But then, I knew that if I talked about the reasons why these soldiers were fighting, I would have to delve into more than just the difficulties of battle. Soldiers' definitions of home or property would often include enslaved laborers. In fact, nearly half of Rutherford County's population was enslaved at the outbreak of the war. So those "fighting for home and hearth" from Rutherford County were defending slavery. They wanted "freedom" from their perceived oppressors. One soldier wrote of fighting "the implacable enemy who seeks to destroy our liberty and enslave us." I decided to include more than just soldiers' experiences in my program this time, including causes and effects (though, not delving too deeply beyond what related to the soldiers). Once the weekend arrived, I dealt with a whole other set of problems as I delivered the program. I survived, but knew I still shrugged off taking on the bigger challenge.

Last year was the last time I planned the weekend. By that time, I had finished my thesis and graduated. My thesis was about using place to tell a story. Specifically, it was about using landscapes to tell difficult histories. Specifically, specifically, it was about using the battlefield environs now managed by the National Park Service at Stones River National Battlefield to tell the fuller story of the American Civil War by broadening the interpretation of the place and its history. So it only made sense to me that I include these larger ideas, presenting the conflicting ideas of freedom to varying groups of people. This was the academic topic I had been nesting on for years and now was the time for those ideas to hatch.

AND YET. I still struggled. I even had a meeting with my supervisor about it. People were expecting to come see a program about the local Confederate soldiers. How do I tell the stories of the men and women who were literally enslaved  by those in grey when I have a group of guys ready to shoot, acting like they were those who were fighting for this version of home? Visitors just come for the "boom!" anyway! Maybe I should not push so hard. Maybe I should just give visitors what they want. Talking about all this war stuff makes people uncomfortable, anyway. What if people leave unhappy?

Ding ding ding ding! 

Exactly! I am talking about a war! I am talking about battle! I am talking about major inhumanities! These are not "happy" thing! Yes, I want visitors to leave with a positive experience, but I also want people to take away more than a ringing eardrum with they leave the program. The soldiers represented by the living history volunteers play only a small part of a larger story! I took that and ran with it.
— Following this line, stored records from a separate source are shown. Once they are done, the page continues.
Calculated properties

According to r2SCAN, the 12 O atoms (those within 4 Å of the defect) at interstitial H (charge -1; as H on metal; nearest metals Zn at 1.7 Å, In at 1.8 Å, Zn at 3.0 Å, In at 3.2 Å and In at 3.3 Å) in indium zinc oxide (amorphous, 2 In per 1 Zn) (remark: not checked against measurements; a learned potential made the glass; usually not the lowest form at this charge; without the cell's charged background, about 0.2 eV higher per unit of positive charge) has an average O 1s XPS binding-energy shift (initial-state approximation, referenced to the same atoms without the defect) of 0.02 eV.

Simulation summary

BiSBr in P63mc, on the lattice of BiSeBr
functional: r2SCAN50
calculated band gap: 4.39 eV
expt.: unstrained BiSBr (Pnma): band gap = 1.95 eV (experimental value quoted from Springer Materials)

wurtzite GaP, uniaxial [11-20] strain of +1.6%
functional: r2SCAN
calculated band gap: 1.53 eV
expt.: GaP (P63mc): band gap = 2.19 eV (nanostructure, film, 10 K, photoluminescence excitation)

Sn2Cu2Sr in C2/m, uniaxial [001] strain of +2%
functional: HSE06
calculated band gap: 0.00 eV

In4PSb3 in P3m1
functional: PBEsol
calculated band gap: 0.00 eV

InRbO2 in R-3m
functional: HSE06
calculated band gap: 3.59 eV

K2H6SiO6 in R-3
functional: Hartree-Fock
calculated band gap: 15.89 eV

AlW2C in P6_3/mmc, -0.75% (10-10) biaxial strain
functional: PBEsol
calculated band gap: 0.00 eV

VRu2Ta2N5 in P-6m2
functional: HISS
calculated band gap: 0.00 eV

MgS in P4_2/mnm
functional: evGW0@r2SCAN
calculated band gap: 5.47 eV

ScLiK2I2Br4 in I4/m, -0.75% (110) biaxial strain
functional: LDA
calculated band gap: 2.69 eV

Ag3PS4 in I-42m
functional: HISS
calculated band gap: 2.77 eV
expt.: Ag3PS4 (Pmn21): band gap = 2.43 eV (powder, diffuse reflectance)

Y3LaO4Br2I2 in I4mm
functional: HSE06+D3(BJ)
calculated band gap: 4.59 eV

AlGa3P3Sb in Amm2, in the unit cell of Ga3AlAs3Sb
functional: HSE06
calculated band gap: 0.93 eV

NbTaBa2O6 in Fm-3m
functional: HSE06
calculated band gap: 0.00 eV

TaTi2ZrN4 in P2/m
functional: HSE06
calculated band gap: 0.00 eV

InCsI2 in R-3m
functional: M06-SX
calculated band gap: 3.25 eV

CdMgSSe in P3m1, under 2 GPa pressure
functional: r2SCAN+D4
calculated band gap: 1.83 eV

W3NbTa2 in P4/mmm
functional: HSE06
calculated band gap: 0.00 eV

GaTlLa4Mg2N2 in I4/mmm
functional: HSE06
calculated band gap: 0.00 eV

AgBa2 in R-3m
functional: HSE06
calculated band gap: 0.00 eV

MoW2TaSi8 in Cmmm
functional: LDA
calculated band gap: 0.00 eV

zinc-blende ZnSe
functional: vdW-DF-C09
calculated band gap: 1.30 eV
expt.: band gap = 2.8 eV (bulk)

HfNbNiSi3 in Amm2
functional: HSE06
calculated band gap: 0.00 eV

Cs4Sn3PbSb4 in P3m1
functional: TASK
calculated band gap: 0.71 eV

Computed values

GGA-PBEsol predicts that tetragonal SiGeO4 (space group I-4) has an enthalpy of formation of -2.19 eV atom⁻¹.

Simulation summary

N3 V1 W2 in #38; PET-OMat-S (machine-learned potential); enthalpy of formation: -0.6 eV/atom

vdW-DF-cx predicts that ordered ZrSi0.5Ge0.5 in Immm has an electronic DOS in a window of about ±0.2 eV centered on the Fermi energy of 0.418 states/eV per atom and an average Fermi velocity of 4.296 10⁵ m/s. DFT-PBEsol gives ordered CuCoAs0.5Sb0.5 in P4mm an electronic DOS in a window of about ±0.2 eV centered on the Fermi energy of 0.824 states/eV per atom and a largest atomic spin magnetic moment of 0.015 Bohr magnetons. DFT-r2SCAN gives NiIrSi2 in Pmn21 (sheared by +2.25% between the [100] and [001] axes) an electronic DOS in a window of about ±0.2 eV centered on the Fermi energy of 0.157 states/eV per atom, a strain energy of 2.591 meV/atom and a shear stress of 2.772 GPa. DFT-PBEsol predicts that AgC6 in P6/mmm has an electronic DOS in a window of about ±0.2 eV centered on the Fermi energy of 0.129 states/eV per atom. revPBE gives Pd2PtTiSi4 in Pm (under 10 GPa) an electronic DOS in a window of about ±0.2 eV centered on the Fermi energy of 0.438 states/eV per atom. SCAN predicts that WNbS4 in P-6m2 (biaxially strained by +3% in the (0001) plane) has an electronic DOS in a window of about ±0.2 eV centered on the Fermi energy of 0.447 states/eV per atom. SCAN gives RuCoSi4 in R-3m (at 10 GPa) an electronic DOS in a window of about ±0.2 eV centered on the Fermi energy of 0.312 states/eV per atom. DFT-r2SCAN predicts that MoReTe4 in P-6m2 has an electronic DOS in a window of about ±0.2 eV centered on the Fermi energy of 0.313 states/eV per atom, a spin polarization near the Fermi level of 79.09 % and a largest atomic spin magnetic moment of 0.902 Bohr magnetons. DFT-PBE gives NbVN2 in Pmma (+1.5% biaxial strain in the (010) plane, other dimensions held) an electronic DOS in a window of about ±0.2 eV centered on the Fermi energy of 0.326 states/eV per atom, a strain energy of 9.995 meV/atom and an average in-plane stress (tensile positive) of 10.89 GPa. RPBE predicts that SnNi3PbS2 in R-3m (biaxially strained by -1.2% in the (0001) plane) has an electronic DOS in a window of about ±0.2 eV centered on the Fermi energy of 0.512 states/eV per atom, a strain energy of 1.331 meV/atom and an average in-plane stress (tensile positive) of -0.983 GPa. DFT-PBE predicts that ReMgSr2O6 in Fm-3m (sheared by +3.6% between the [001] and [110] axes) has an electronic DOS in a window of about ±0.2 eV centered on the Fermi energy of 0.366 states/eV per atom, a spin polarization near the Fermi level of 75.71 %, a largest atomic spin magnetic moment of 0.733 Bohr magnetons, a strain energy of 3.967 meV/atom and a shear stress of 2.798 GPa. DFT-PBE gives Fe3Cr3Ge2 in Amm2 an electronic DOS in a window of about ±0.2 eV centered on the Fermi energy of 0.888 states/eV per atom, a spin polarization near the Fermi level of 2.58 % and a largest atomic spin magnetic moment of 1.914 Bohr magnetons.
Computed values

compound; space group; system; method; remark; calculated widest gap near the Fermi level [eV]; calculated gap between filled and empty levels [eV]
Al3GaP4; Amm2, orthorhombic; neutral V_Al (site 2 of 2), 32-atom host supercell; r²SCAN; doubtful: the moment doesn't fit the electron count, so bands are partly filled on this k-mesh; 1.150; 0.000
DFT results

Crystal & Symmetry & Case & Theory & Result \\
\hline
TaNi4Cu & F-43m & Fe at the Ni position (Fe_Ni), 1 in 16 & r²SCAN & density of states N(E) averaged over approximately EF ± 0.4 eV 0.680 states/eV per atom; spin polarization near the Fermi level -9.25 %; total spin magnetic moment of the cell 4.063 Bohr magnetons; maximum site-projected spin moment 2.739 Bohr magnetons \\
GdNiZn & P31m & - & HSE06 & density of states N(E) averaged over approximately EF ± 0.4 eV 0.528 states/eV per atom; spin polarization near the Fermi level 7.73 %; maximum site-projected spin moment 7.174 Bohr magnetons \\
AgCrSnSe4 & Imma & - & r²SCAN & density of states N(E) averaged over approximately EF ± 0.4 eV 0.187 states/eV per atom; spin polarization near the Fermi level 21.17 %; maximum site-projected spin moment 3.122 Bohr magnetons \\
Ba2Pt2Au2BiAsSb2 & Pm & - & LDA & density of states N(E) averaged over approximately EF ± 0.4 eV 0.351 states/eV per atom \\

First-principles data

Compound & Symmetry & Case & observed & Functional & Result \\
\hline
potassium hexacyanoplatinate (K2Pt(CN)6) & P-31m & - & - & r2SCAN+rVV10 & calculated energy band gap 6.1 eV \\
iridarsenite (iridium diarsenide) & P2_1/c & (100) surface & - & DFT (r2SCAN) & Ead (intact H2, r2SCAN) -0.14 eV \\
titanium monosulphide (TiS) & P-6m2 & - & TiS (R-3m): volume 14.86 Å³/atom (diffraction) & DFT (r2SCAN) & volume per atom 15 A^3/atom \\
ZnBe2Se3 & Fdd2 & (010) surface & - & r2SCAN+rVV10 & semilocal electron affinity χ = E_vac − EC 3.02 eV; semilocal IP 6.07 eV \\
DFT results

formula; symmetry; case; functional; remark; computed band gap [eV]
Ga4GeSb2Te (100); I-42m, tetragonal; 9.0 Å film; HISS; -; 0.58
Zr2Ge; -; (100) film, about 8 Å thick; HSEsol; -; 0.00
TaCoCuAl (110); F-43m, cubic; 10.5 Å film; DFT (PBEsol); -; 0.00
Hf2CoSn (100); P2_1/m, monoclinic; 16.3 Å film; HSEsol; -; 0.00
HfNbCrN3; C2/m, monoclinic; -; HISS; not the ground state; 0.00
Ni2AuIn4 (10-11); R-3m, rhombohedral; 10.7 Å film; HSE06 hybrid DFT; -; 0.00
TiCoNiZn; F-43m; -; HSE06 hybrid DFT; -; 0.00
ScZrN2; R-3m; -; HISS; -; 0.00
SrCo2O3; Cmmm, orthorhombic; -; r²SCAN+rVV10; -; 0.00
Sc3As2S (010); Immm, orthorhombic; 8.0 Å film; HSE03; -; 0.00
IrRhCoAl3; P4mm, tetragonal; -; r²SCAN+rVV10; -; 0.00
Hf2Pt2AlSb (110); I-42d, tetragonal; 6.6 Å film; vdW-DF-cx; -; 0.00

Computed values

Calculations on SrSO4 [I41/amd] with HSE06 yield a theoretical VBM–CBM gap of 7.59 eV. With HSE06, we obtain for Mn2As2O7 [C2] a theoretical VBM–CBM gap of 3.28 eV. Calculations on ordered BeTe0.25Se0.75 [Pmn21] with HSE06 yield a theoretical VBM–CBM gap of 3.70 eV. Calculations on Sc2GaAlO6 [P21/c] with HSE06+D3 yield a theoretical VBM–CBM gap of 6.75 eV.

First-principles data

Calculations on Hf2Ti2N3Cl2 (P-3m1) with LDA yield a bulk modulus of 85 GPa.
Calculations on Lu5Sn3O (P6_3/mcm) with r2SCAN+rVV10 yield a bulk modulus of 90 GPa.
Calculations on Cu2ZnTi2Ta2O12 (P222) with r2SCAN+U yield a bulk modulus of 225 GPa.
Calculations on TaWB2 (Pmc2_1) with r2SCAN yield a bulk modulus of 329 GPa. In the lab, Ta0.5W0.5B (alloy, Cmcm) shows a bulk modulus of 337 GPa (radial X-ray diffraction in a diamond-anvil cell).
First-principles data

With r2SCAN, we obtain for the (10-10) surface of Ca2Zn3Al6 [P-62m] an E_vac − EF of 3.8 eV.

Calculations on the (001) surface plane of rock-salt zinc oxide (Fm3̄m, cubic) (4.3 Å film) with PBEsol yield a mean nearest-neighbour (NN) spacing of 2.113 Å, a film thickness t from the outermost nuclear positions of 2.193 Å and a min. internuclear distance of 2.113 Å.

Simulation summary

DFT-r2SCAN predicts that a (101)-oriented Nb4GaSb2 surface (No. 140) (6.7 Å thick film) has a calculated bandgap of 0.00 eV.

rVV10 predicts that Y2CI2 (No. 166) has a calculated bandgap of 0.49 eV.

rMS-RPBEl gives a (001)-oriented Y5AuTe4 surface (No. 87) (9.1 Å thick film) a calculated bandgap of 0.00 eV.

r²SCAN+D3(BJ) predicts that the (11-20) surface of GeC (P-6m2) (8.0 Å film) has a calculated bandgap of 0.00 eV.

DFT-HSE06 gives a (100) film of CaMgPd (ca. 14 Å thick, outermost magnesium exchanged for indium) a calculated bandgap of 0.00 eV.

DFT-HSE06 predicts that a (110) film of WIr (ca. 8 Å thick, outermost iridium exchanged for rhodium) has a calculated bandgap of 0.00 eV.

DFT-HSE06 gives a (110) film of Sc2NiGa (about 9 Å thick (on the ordered crystal's own axes), with Co for the outermost Ni) a calculated bandgap of 0.00 eV.

DFT (LDA) predicts that B2AsP (No. 115) has a calculated bandgap of 0.92 eV.

sX-LDA predicts that Al2GeO5 (No. 63) has a calculated bandgap of 5.90 eV.

DFT-HSE06 predicts that PbGe2F6 (No. 12) has a calculated bandgap of 4.32 eV.

DFT-HSE06 predicts that a (001)-oriented LiFeSn2O6 surface (No. 15) (5.5 Å thick film) (remark: not the ground state) has a calculated bandgap of 3.17 eV.

PBEsol+DMFT predicts that a (100)-oriented CoPt2Cu surface (No. 139) (7.6 Å thick film) has a calculated bandgap of 0.00 eV.

PBEsol+DMFT predicts that MgCu2O3 (No. 59) has a calculated bandgap of 2.55 eV. When it is measured, the band gap is 1.0 eV.

DFT-HSE06 gives a (100)-oriented CsLiCl2 surface (No. 129) (12.1 Å thick film) a calculated bandgap of 6.02 eV.

PBEsol+DMFT predicts that VCrRuGa (No. 216) has a calculated bandgap of 0.00 eV.

DFT (LDA) predicts that the (010) surface of Hf4RhPd (Cmmm) (10.5 Å film) has a calculated bandgap of 0.00 eV.

evGW0@PBEsol gives rutile SnO2 a calculated bandgap of 2.88 eV. In the lab, it shows a band gap of 3.6 eV (rutile, single crystal).

vdW-DF predicts that HfNbN2 (No. 57) has a calculated bandgap of 0.00 eV.

GW (G₀W₀@r²SCAN) gives a sheet of Na2ZrCl6 (No. 148) (1-layer-thick film) a calculated bandgap of 7.70 eV.

mTASK gives a (110)-oriented BaHfWN4 surface (No. 11) (7.9 Å thick film) a calculated bandgap of 2.83 eV.

DFT-HSE06 gives a (110)-oriented FeNi5 surface (No. 123) (5.2 Å thick film) a calculated bandgap of 0.00 eV.

DFT-r2SCAN predicts that a (001)-oriented Zr3Au2Zn4 surface (No. 12) (21.0 Å thick film) has a calculated bandgap of 0.00 eV.

DFT-PBEsol gives a (001)-oriented YNiAu surface (No. 14) (10.3 Å thick film) a calculated bandgap of 0.00 eV.

DFT-HSE06 predicts that rocksalt PbSe has a calculated bandgap of 0.79 eV. Measurements on PbSe (Fm-3m) find a band gap of 0.26 eV (rocksalt, direct).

Within DFT-LDA, NbO8Sc2Ta [I-4] (remark: doubtful: it includes the strain energy of another functional's geometry) is found to have an energy of mixing ΔE_mix (reference states: ScNbO4 and ScTaO4, both in space group I41/a) of 0.283 meV atom⁻¹.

I centered my theme on "freedom" and did less talking, more asking. I presented one idea of soldiers fighting for freedom (since that is what the visitors came to see and indeed could visualize with the help of the volunteers dressed in grey). I also presented another idea of what the definition of "home" might look like in the area during the 1850s and 1860s. I did not necessarily go full throttle with the contrast of the ideas, but neither did I neglect to tell the fuller story, neither.

And then I let those muskets go "boom."

I can't say I was fully satisfied that program, though I know I did better than in previous years. We keep pushing forward, seeing what works and what doesn't (I am not the only one who does this, by the way). That program was my last living history event before moving to Louisiana and I haven't had much of a chance to try my hand at that story again. I have shifted the direction of where I push and prod in the world of interpretation, but I certainly haven't stopped provoking. I still struggle with "getting good" at interpreting, but know tomorrow is another opportunity for improvement.





*Note: These thoughts are my own and do not officially represent that of the National Park Service.

**I am forever grateful for the opportunities Stones River National Battlefield provided me during my time there. I am especially grateful for the struggles, as I know I did the most growing during that time.

Saturday, September 1, 2012

"Pottery" and "Pride"


Duck's Market, the place to buy
statues, fireworks, and "pottery."

I apologize for my absence. I took a vacation to visit family and friends in the Volunteer State (a vacation extended by the arrival of a certain storm that reared its ugly head in south Louisiana this past week... not that I am complaining about the extra days off). I was deliberately trying to keep my brain operating at its lowest possible energy levels while on vacation. Of course, the people I know and hang out with have a way of provoking my thoughts (even when they don't realize it). The trip proved a refreshing break from life.




Fiestaware is so fun!
I am still working out a few ideas stirred up by some experiences and conversations, but thought I would stretch my writing muscles with my stop at Duck's Market. I love to stop at Duck's Market. Mostly because I love Fiesta pottery pieces and Duck's Market sells seconds of the pieces. Colorful dishware at a discount price!? Yes, please! I like to add to my collection a piece at a time, so I try to stop in every time I pass through the area. [Note: you cannot buy anything from Duck's Market except for fireworks the three days before Independence Day, so if you want to buy Fiestaware early July, you are out of luck... lesson learned].  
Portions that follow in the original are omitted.